I’m slowly becoming a sampler of classic golf courses. I write slowly because you need a certain pedigree to devour the entire buffet. If you’re born to the manner, chances are you did play a number of the inaccessible greats by the time you turned twenty. When you rise up from the non-golfing middle class, as I did, you need some momentous occasion, some cathartic revelation, to light the fire.

I grew up on a course that hosted a US Open, whose fairways were shaped by Walter Travis, Donald Ross and countless well-meaning, poorly-informed groundskeepers and politicians. I had no idea, mind you, that Grover Cleveland (nee the Country Club of Buffalo) was possessed of all this until later in life. It had, however, that something in its green sites and surrounds that differed from other munis in the area. It was more like those clubs to which I had access only during the school golf season.

My reason for this prologue is to pad the trepidation I display when someone tells me “Oh, this is a Donald Ross course” or “I heard that Tillinghast did some work here.” Sometimes it is, sometimes he did, most of the time it was undone by committees bent on prettying-up a course with trees, flowers, thick rough, thick fairways, thick greens. I anticipated the same when I arrived at the Bass River golf course this morning, fresh from a fitted night of sleep at the local truck stop (yep, I’ll write a post on that one, too.) Lord knows how wrong I was.

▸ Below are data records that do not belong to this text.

DFT results

LiAg2Cd [Fm-3m], (110) surface, 6.9 Å film
functional: r2SCAN
vacuum work function: 3.9 eV

D019 Ti3Sn, (0001) facet, t_film = 4.7 Å
functional: PBEsol
vacuum work function: 4.3 eV

orthorhombic ordered TaAs0.5P0.5 [Imm2, No. 44], (010) facet, t_film = 10.1 Å
functional: optB88-vdW
vacuum work function: 4.9 eV

orthorhombic TaTiSi2 [Cmmm, No. 65], (010) facet, t_film = 11.4 Å
functional: PBEsol
vacuum work function: 4.0 eV

rhombohedral PdAu [R-3m, No. 166], (11-20) facet, t_film = 5.7 Å
functional: PBE
vacuum work function: 5.1 eV

tetragonal HfSiS [P4/nmm, No. 129], (100) facet, t_film = 3.5 Å
functional: PBEsol
vacuum work function: 4.6 eV

WC-type MoP, (11-20) facet, t_film = 8.0 Å
functional: PBE
vacuum work function: 4.5 eV

ScIn2Al3S3Te6, two-dimensional (2D) nanosheet
functional: PBEsol
remark: doubtful
vacuum work function: 5.4 eV

tetragonal LuNi2B2C [I4/mmm, No. 139], (100) facet, t_film = 6.9 Å
functional: r2SCAN
vacuum work function: 4.3 eV

NiAs-type CrSb [P6_3/mmc, No. 194], (11-20) facet, t_film = 3.9 Å
functional: PBEsol
vacuum work function: 5.1 eV

orthorhombic TiTaSi4 [Amm2, No. 38], (010) facet, t_film = 7.1 Å
functional: r2SCAN+SOC
vacuum work function: 4.7 eV

hexagonal WN [P6_3mc, No. 186], (10-10) facet, t_film = 7.5 Å
functional: AM05
remark: doubtful: the cells may differ in a second way, such as a distortion that only some of them made, so their differences needn't come from the stated change
vacuum work function: 4.2 eV
experiment: WN (phase not stated): work function 5 eV

β-NiAl, (110) facet, t_film = 6.1 Å
functional: PBE
vacuum work function: 4.7 eV
experiment: work function 4.81 eV (CsCl structure (B2), (110) face, photoemission low-energy cutoff)

FeGa2S4, two-dimensional (2D) nanosheet
functional: vdW-DF-cx
vacuum work function: 4.3 eV

trigonal Au3AgIn [P3m1, No. 156], (11-20) facet, t_film = 4.6 Å
functional: PBE
vacuum work function: 4.7 eV

B2 MgAu [Pm-3m, No. 221], (110) facet, t_film = 14.0 Å
functional: PBE
vacuum work function: 4.1 eV

Y2AlSnGe2, (100)-oriented slab, approximately 10 Å thick, indexed in the ordered unit cell, with Lu on the outermost Y sites
functional: PBE
vacuum work function: 3.6 eV

tetragonal Sb2POCl [P4/nmm, No. 129], (100) facet, t_film = 5.8 Å
functional: PBEsol
vacuum work function: 4.4 eV

monoclinic TaP2 [C2/m, No. 12], (100) facet, t_film = 15.4 Å
functional: LDA
vacuum work function: 3.8 eV

hcp Ni, (0001) facet, t_film = 8.2 Å
functional: PBE
vacuum work function: 5.1 eV
experiment: Ni (Fm-3m): work function 5.1 eV (measured in UHV)

trigonal PtSeTe [P3m1, No. 156], two-dimensional (2D) nanosheet, 5 layers thick
functional: PBEsol
remark: doubtful
vacuum work function: 5.2 eV

tetragonal FeCo2Zn [P4/mmm, No. 123], (110) facet, t_film = 4.0 Å
functional: PBE
vacuum work function: 4.5 eV

rutile VO2 [P4_2/mnm, No. 136], (001) facet, t_film = 5.7 Å
functional: PBE
vacuum work function: 4.9 eV
experiment: VO2 (P21/c): work function 4.81 eV

hexagonal MoPH [P-6m2, No. 187], (11-20) facet, t_film = 6.1 Å
functional: PBE
vacuum work function: 4.6 eV

orthorhombic HfPtSi2 [Pmc2_1, No. 26], (010) facet, t_film = 20.4 Å
functional: r2SCAN
vacuum work function: 3.5 eV

IrPtO4 [Cmmm], (010) surface, 12.9 Å film
functional: PBE
vacuum work function: 6.3 eV

rock-salt ZrN, (110) facet, t_film = 11.4 Å
functional: PBEsol
vacuum work function: 2.9 eV
experiment: ZrN (Fm-3m): work function 3.9 eV

tetragonal ordered W0.5Mo0.5Ge0.5Si1.5 [P4mm, No. 99], (110) facet, t_film = 9.2 Å
functional: PW91
vacuum work function: 4.2 eV

orthorhombic HfPtSi [Pnma, No. 62], (001) facet, t_film = 15.0 Å
functional: vdW-DF2
vacuum work function: 4.1 eV

CuO [P42/mmc], (101) surface, 7.7 Å film
functional: PBEsol+D3(BJ)
vacuum work function: 5.1 eV
experiment: CuO (C2/c): work function 5.34 eV (photoelectric threshold of semiconductor, surface possibly not fully clean)

Al2Cu, (110)-oriented slab, about 8 Å thick, with indium in place of the outermost aluminum
functional: PBEsol
vacuum work function: 4.3 eV

orthorhombic Nb2C [Pnma, No. 62], (100) facet, t_film = 10.9 Å
functional: PBEsol
vacuum work function: 3.4 eV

There are countless stories about Bass River. One is who did all the designing, another is what the original order of the holes was, and a third is how Jim Hallet, PGA Tour professional, came to be a man-of-all-tradesman at Bass River. I don’t have the necessary information to tell you any of those, so I’ll tell you of my experience this morning. When Hallet tells you that the first hole is a 200-yahd par three, you nod and ask yourself “how many courses start with a par three?” When he continues “it didn’t used to be the first hole,” you wonder, “which one was?” By the time you play over those 200 yahds and putt that wrinkled green that shouldn’t be that awesome, you suspect that you might be on to something here in South Yahmouth.

Bass River blows your mind for 11 holes. It begins up high on a plateau, with three holes across the flatlands showing you just how easily a fine golf architect creates holes of interest. It’s called bunkering, rolling greens with sliding breaks or crimped turf and a pushed-up putting target that calls for a soft approach. You glide away from safety on the fourth hole, a left-swinger that crosses the broken ground for the first of many adventures. Small greens with interest await, often getting smaller until the final holes, when there’s hardly a green to hit (yet you don’t mind!)

The fifth and sixth feature consecutive, punch-bowl greens. You see the flag in the breeze but you don’t know where your ball lands until you tumble down to the green surface. Nothing like a blind approach to test your mettle…unless it’s a blind tee shot. You have two in a row on the back nine, at ten and eleven. Wait, I’m getting ahead of myself.

The folks at Bass River can’t wait to mention the ninth, calling it the course’s signature hole. I’m not a big fan of that moniker, as it takes away from the other 17 on the course. The ninth is a fine par three with all-world views of the Bass River and the town of Dennis, across the water. You’ll love it, just as you will love the remaining challenges. Nine plays over a marsh, just as nine did yesterday at Whitinsville. Cool stuff.

After the blind tee ball (I fortunately played with the pro’s son, who guided me around with aim points and local knowledge) on eleven, I played over some bland terrain for a hole and a half. The second and third shots on eleven are unremarkable and the tee ball and second shot on twelve are forgettable. And then you approach the green on twelve (oh, they are back-to-back par fives, by the way. Back nine plays to a par of 38.) Now that’s a Ross green site. Thirteen is a preciously-small par three, fourteen demands a drive either into (average golfer like me) or over (bomber like some) another section of broken ground. If you are in the fairway dip, your approach is blind. If you reach the top, you have a mere pitch left.

And thus it goes, for three more holes. There is always some feature of the hole to make it memorable at Bass River. They’re not all great from tee to green. If they were, Bass River would understandably charge $250 for 18 and you would pay it or you wouldn’t. Bass River is accessible Donald Ross golf (like Mark Twain golf course in Elmira, NY) and is a wonderful primer on superior golf course architecture.